◆ **TASK TO COMPLETE**
According to the passage on Zulu reduplication, what were the sentences containing non-reduplicated verbs written on?

◆ **EXCERPTED PASSAGE**
Broadly speaking, there are two main dimensions to the variation, both referenced in examples (2–5) above:
Whether or not -yi- augmentation is available for sub-minimal stems
The availability of prefixal morphemes such as ya-, sa-, ku-, and object markers for reduplication.
The findings will be discussed more fully in the results (Section 6), but in the course of conducting the fieldwork described here, it rapidly became clear that there was essentially a single grammar of conservative reduplication (see Section 2), but the innovative grammar of reduplication is not so easily delineated or covered under a single description. The conservative approach was found in all of the older and some of the younger rural speakers, while the innovative approaches were found in some of the younger rural speakers and all of the urban ones. It is important to note that due to the settlement and residency laws that were in place under apartheid, older urban speakers are not a well-represented population demographic. In the course of the research, I was unable to consult any speakers who matched this description, and as such, they are unfortunately absent from the findings.
5 Methodology and participants
As a linguistic phenomenon, it is rare to encounter reduplication “in the wild”, that is, in naturally-occurring Zulu discourse. Although the gold standard for any sociolinguistic investigation are data collected in the course of a naturalistic interview (Labov 1981), this kind of approach is not feasible for reduplication in Zulu. Instead, the data presented here were collected through elicitation sessions, typically conducted one-on-one, but occasionally in group settings. After obtaining demographic information, I would first establish the speaker’s familiarity with reduplication through straightforward examples (like those shown in (1)); I then explained that I was interested in this verb doubling process (for those speakers entirely unfamiliar with reduplication, the elicitation would end here, though they are still included in the sample of speakers). Sentences containing non-reduplicated verbs were written on index cards, and speakers picked up each card, read the sentence as written, and then read it with the verb reduplicated (3 speakers were illiterate, for these participants research assistants who were native speakers of Zulu read the sentences aloud). The elicitation set contained 50–60 examples for speakers to reduplicate (not all being target forms). As mentioned above, it is possible for some speakers to produce multiple acceptable reduplications for a single verb complex (see Hyman et al. 2009: 288–89, ex. (32a, b) for a more dramatic illustration of this point in Ndebele). For verb complexes where multiple acceptable forms were potentially possible (based on the literature or already-completed fieldwork), myself or a research assistant would prompt speakers as to whether another option was available, e.g. “Can you also say XXX?” For instance, if the card read Ingane isadla isinkwa “The child is still eating bread,” the interviewee might respond isadlayidla, to which I would ask “Can you also say isadlasadla ?” and this is how the interview would proceed. For some forms, no variation was expected (and further, none was found); these functioned as filler to make the task less burdensome and included examples like ngiyasebenza “I am working” which reduplicates solely as ngiyasebesebenza.

◆ **GIVEN RECORDS**

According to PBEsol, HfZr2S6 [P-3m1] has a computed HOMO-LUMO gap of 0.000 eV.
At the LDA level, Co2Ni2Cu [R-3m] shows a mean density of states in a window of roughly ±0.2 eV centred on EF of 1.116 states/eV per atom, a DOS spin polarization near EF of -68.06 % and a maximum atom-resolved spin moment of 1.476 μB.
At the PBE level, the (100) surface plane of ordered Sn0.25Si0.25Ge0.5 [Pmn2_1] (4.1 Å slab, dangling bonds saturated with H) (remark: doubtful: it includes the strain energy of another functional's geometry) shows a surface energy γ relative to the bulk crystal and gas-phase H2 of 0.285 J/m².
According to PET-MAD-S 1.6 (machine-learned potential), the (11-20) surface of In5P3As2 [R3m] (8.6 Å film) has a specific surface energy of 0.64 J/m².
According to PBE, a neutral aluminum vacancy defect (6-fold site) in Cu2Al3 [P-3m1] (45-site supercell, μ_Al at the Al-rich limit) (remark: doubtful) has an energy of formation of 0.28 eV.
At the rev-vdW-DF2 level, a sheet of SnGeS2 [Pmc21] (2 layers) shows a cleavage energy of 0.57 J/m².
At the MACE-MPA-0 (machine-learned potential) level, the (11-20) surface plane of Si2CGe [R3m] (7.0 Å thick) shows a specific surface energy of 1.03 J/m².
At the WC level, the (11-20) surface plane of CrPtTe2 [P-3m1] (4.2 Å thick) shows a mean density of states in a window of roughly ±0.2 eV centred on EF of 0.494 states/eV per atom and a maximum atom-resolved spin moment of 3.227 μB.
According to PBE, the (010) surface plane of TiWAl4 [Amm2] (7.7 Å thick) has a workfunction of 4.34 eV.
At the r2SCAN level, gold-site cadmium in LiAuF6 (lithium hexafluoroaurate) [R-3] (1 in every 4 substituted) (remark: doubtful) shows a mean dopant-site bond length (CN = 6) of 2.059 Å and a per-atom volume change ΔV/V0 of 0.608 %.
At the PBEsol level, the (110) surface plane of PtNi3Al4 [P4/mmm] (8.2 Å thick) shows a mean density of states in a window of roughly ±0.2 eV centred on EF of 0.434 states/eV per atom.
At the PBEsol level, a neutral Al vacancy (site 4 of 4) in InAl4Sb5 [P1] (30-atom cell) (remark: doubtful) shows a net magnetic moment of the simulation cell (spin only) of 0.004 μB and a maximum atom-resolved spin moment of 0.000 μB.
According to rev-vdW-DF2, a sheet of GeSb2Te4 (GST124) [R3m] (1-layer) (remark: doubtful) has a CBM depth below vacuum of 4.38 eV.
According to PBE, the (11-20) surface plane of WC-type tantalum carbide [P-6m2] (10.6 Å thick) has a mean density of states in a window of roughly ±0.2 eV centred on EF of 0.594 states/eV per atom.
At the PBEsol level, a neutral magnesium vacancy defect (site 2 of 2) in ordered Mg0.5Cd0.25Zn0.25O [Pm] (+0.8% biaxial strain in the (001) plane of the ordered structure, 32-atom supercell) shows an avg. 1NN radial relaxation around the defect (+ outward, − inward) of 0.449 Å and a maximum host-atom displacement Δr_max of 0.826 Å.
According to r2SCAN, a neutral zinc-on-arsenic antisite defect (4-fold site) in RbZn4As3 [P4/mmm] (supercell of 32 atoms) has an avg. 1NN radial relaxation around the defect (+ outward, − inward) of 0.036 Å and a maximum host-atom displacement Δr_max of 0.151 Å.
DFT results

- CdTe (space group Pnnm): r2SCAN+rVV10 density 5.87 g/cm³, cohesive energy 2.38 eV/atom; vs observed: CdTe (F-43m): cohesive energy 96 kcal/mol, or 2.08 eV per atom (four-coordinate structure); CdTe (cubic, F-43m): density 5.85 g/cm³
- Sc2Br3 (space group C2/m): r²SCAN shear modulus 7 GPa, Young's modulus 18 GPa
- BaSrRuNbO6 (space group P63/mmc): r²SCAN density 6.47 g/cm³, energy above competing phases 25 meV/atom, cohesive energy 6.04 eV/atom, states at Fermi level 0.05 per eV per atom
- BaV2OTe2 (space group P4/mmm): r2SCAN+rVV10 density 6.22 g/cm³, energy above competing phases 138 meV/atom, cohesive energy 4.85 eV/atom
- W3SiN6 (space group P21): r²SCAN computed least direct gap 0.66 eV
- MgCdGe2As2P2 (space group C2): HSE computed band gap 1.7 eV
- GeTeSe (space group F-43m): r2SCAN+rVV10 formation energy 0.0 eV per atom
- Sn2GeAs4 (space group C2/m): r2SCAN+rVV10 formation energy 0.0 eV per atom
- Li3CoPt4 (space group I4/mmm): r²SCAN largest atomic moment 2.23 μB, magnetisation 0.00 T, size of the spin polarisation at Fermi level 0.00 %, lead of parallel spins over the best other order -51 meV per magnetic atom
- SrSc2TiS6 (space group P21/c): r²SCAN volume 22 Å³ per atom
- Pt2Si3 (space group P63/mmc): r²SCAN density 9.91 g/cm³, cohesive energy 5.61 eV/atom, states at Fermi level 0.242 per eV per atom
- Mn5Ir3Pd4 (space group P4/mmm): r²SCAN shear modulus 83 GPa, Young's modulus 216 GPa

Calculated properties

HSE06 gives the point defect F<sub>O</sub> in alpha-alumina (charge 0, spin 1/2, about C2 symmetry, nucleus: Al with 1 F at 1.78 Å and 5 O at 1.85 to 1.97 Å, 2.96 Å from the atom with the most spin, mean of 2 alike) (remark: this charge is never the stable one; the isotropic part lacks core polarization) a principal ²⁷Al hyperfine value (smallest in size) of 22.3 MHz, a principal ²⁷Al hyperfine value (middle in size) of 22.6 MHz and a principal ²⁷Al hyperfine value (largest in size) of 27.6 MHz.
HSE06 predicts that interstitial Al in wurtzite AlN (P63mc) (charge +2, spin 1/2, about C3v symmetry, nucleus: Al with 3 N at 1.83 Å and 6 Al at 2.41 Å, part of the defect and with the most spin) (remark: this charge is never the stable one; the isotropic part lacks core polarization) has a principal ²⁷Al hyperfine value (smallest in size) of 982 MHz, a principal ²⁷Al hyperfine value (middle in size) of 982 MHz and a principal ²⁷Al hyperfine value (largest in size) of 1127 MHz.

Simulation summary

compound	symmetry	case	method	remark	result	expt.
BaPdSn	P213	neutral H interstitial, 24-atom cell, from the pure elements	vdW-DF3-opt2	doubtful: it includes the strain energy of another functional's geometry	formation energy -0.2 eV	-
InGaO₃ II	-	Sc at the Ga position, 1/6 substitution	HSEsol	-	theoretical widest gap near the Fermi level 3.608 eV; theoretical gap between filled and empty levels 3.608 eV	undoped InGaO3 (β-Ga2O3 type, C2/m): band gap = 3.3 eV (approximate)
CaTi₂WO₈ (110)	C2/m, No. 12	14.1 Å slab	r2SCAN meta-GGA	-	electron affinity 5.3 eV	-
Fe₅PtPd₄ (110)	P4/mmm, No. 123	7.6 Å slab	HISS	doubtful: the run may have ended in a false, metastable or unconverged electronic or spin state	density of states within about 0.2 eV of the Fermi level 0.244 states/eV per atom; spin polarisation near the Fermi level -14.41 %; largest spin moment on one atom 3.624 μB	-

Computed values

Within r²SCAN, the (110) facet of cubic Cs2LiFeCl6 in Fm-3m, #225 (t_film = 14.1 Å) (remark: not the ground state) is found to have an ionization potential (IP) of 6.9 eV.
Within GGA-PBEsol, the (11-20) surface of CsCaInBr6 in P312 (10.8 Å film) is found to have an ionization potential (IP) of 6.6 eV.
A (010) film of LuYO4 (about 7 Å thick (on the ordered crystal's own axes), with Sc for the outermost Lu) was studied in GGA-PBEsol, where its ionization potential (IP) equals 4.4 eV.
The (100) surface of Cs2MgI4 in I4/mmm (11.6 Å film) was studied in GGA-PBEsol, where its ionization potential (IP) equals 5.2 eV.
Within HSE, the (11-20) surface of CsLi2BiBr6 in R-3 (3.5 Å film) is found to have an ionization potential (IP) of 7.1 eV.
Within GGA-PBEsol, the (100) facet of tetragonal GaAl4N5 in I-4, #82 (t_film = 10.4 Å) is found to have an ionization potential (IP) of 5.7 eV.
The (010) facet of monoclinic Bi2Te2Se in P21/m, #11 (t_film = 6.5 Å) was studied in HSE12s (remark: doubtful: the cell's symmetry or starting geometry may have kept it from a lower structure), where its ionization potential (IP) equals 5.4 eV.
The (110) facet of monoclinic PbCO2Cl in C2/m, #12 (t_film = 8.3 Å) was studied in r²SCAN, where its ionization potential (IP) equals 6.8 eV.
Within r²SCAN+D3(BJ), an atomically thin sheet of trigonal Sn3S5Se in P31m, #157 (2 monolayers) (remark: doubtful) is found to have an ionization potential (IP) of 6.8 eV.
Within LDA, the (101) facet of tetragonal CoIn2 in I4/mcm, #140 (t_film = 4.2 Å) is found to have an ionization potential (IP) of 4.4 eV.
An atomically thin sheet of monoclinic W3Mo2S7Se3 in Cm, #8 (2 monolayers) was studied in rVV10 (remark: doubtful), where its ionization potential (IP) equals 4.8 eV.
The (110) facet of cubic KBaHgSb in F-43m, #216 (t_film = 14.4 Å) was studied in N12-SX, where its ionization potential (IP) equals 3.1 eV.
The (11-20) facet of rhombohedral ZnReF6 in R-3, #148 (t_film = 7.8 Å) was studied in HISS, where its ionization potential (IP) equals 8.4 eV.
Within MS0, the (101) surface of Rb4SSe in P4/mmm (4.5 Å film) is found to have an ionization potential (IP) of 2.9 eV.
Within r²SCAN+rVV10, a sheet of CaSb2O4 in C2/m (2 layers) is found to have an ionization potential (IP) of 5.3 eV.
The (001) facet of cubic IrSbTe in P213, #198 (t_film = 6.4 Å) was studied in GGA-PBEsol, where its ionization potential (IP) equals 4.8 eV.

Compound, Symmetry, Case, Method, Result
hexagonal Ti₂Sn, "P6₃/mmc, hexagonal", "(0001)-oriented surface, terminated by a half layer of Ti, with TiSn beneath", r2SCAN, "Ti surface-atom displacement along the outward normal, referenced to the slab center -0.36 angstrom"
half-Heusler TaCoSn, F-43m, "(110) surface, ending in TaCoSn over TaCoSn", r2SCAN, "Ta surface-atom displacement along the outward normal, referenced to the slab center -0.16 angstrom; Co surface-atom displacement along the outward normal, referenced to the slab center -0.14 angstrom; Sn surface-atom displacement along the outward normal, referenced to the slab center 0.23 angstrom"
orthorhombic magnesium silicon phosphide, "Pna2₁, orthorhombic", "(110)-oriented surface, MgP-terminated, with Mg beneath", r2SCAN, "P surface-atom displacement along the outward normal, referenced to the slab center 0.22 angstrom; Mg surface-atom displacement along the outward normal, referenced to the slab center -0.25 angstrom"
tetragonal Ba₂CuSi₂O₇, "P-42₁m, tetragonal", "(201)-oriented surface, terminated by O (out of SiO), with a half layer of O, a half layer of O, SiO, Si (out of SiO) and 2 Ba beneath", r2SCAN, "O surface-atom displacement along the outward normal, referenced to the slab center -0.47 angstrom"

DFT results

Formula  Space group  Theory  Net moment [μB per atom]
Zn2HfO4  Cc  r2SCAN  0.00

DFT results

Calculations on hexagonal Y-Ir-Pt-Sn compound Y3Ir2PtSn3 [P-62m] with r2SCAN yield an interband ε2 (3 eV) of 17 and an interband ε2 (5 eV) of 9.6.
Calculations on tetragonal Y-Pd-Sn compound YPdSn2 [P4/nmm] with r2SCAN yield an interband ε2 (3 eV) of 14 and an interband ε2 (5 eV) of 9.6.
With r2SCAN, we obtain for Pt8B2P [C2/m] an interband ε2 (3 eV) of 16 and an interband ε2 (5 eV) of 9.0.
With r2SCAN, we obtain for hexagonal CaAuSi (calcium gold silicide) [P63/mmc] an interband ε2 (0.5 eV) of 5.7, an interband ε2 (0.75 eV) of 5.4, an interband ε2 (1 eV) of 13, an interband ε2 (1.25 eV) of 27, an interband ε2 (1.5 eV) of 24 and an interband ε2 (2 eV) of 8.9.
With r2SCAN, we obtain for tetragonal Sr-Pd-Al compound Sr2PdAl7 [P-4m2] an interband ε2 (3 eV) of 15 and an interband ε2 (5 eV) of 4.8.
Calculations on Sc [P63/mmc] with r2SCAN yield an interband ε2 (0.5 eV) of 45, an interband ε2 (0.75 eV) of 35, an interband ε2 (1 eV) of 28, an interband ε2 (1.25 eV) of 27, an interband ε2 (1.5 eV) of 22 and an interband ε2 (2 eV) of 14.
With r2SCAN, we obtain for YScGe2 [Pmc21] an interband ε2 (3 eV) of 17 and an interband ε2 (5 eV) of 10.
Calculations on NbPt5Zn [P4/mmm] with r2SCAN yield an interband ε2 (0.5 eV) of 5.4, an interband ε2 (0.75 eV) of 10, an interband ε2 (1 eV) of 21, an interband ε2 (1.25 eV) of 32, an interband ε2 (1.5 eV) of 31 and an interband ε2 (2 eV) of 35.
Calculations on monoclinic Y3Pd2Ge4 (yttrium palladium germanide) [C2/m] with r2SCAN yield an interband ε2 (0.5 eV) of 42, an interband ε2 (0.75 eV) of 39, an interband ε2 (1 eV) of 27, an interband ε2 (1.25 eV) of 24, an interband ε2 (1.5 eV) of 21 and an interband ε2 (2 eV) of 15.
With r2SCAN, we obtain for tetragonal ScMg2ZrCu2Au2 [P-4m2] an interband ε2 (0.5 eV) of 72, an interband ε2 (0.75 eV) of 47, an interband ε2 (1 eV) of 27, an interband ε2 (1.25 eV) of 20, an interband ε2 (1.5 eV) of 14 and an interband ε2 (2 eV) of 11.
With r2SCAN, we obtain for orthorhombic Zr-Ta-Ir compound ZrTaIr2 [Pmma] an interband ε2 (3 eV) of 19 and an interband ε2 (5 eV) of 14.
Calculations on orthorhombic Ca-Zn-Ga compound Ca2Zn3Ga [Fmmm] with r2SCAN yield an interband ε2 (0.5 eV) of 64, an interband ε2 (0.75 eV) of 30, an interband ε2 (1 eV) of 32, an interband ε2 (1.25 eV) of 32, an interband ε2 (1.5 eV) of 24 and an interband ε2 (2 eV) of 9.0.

◆ **WRITTEN SOLUTION**
Index cards.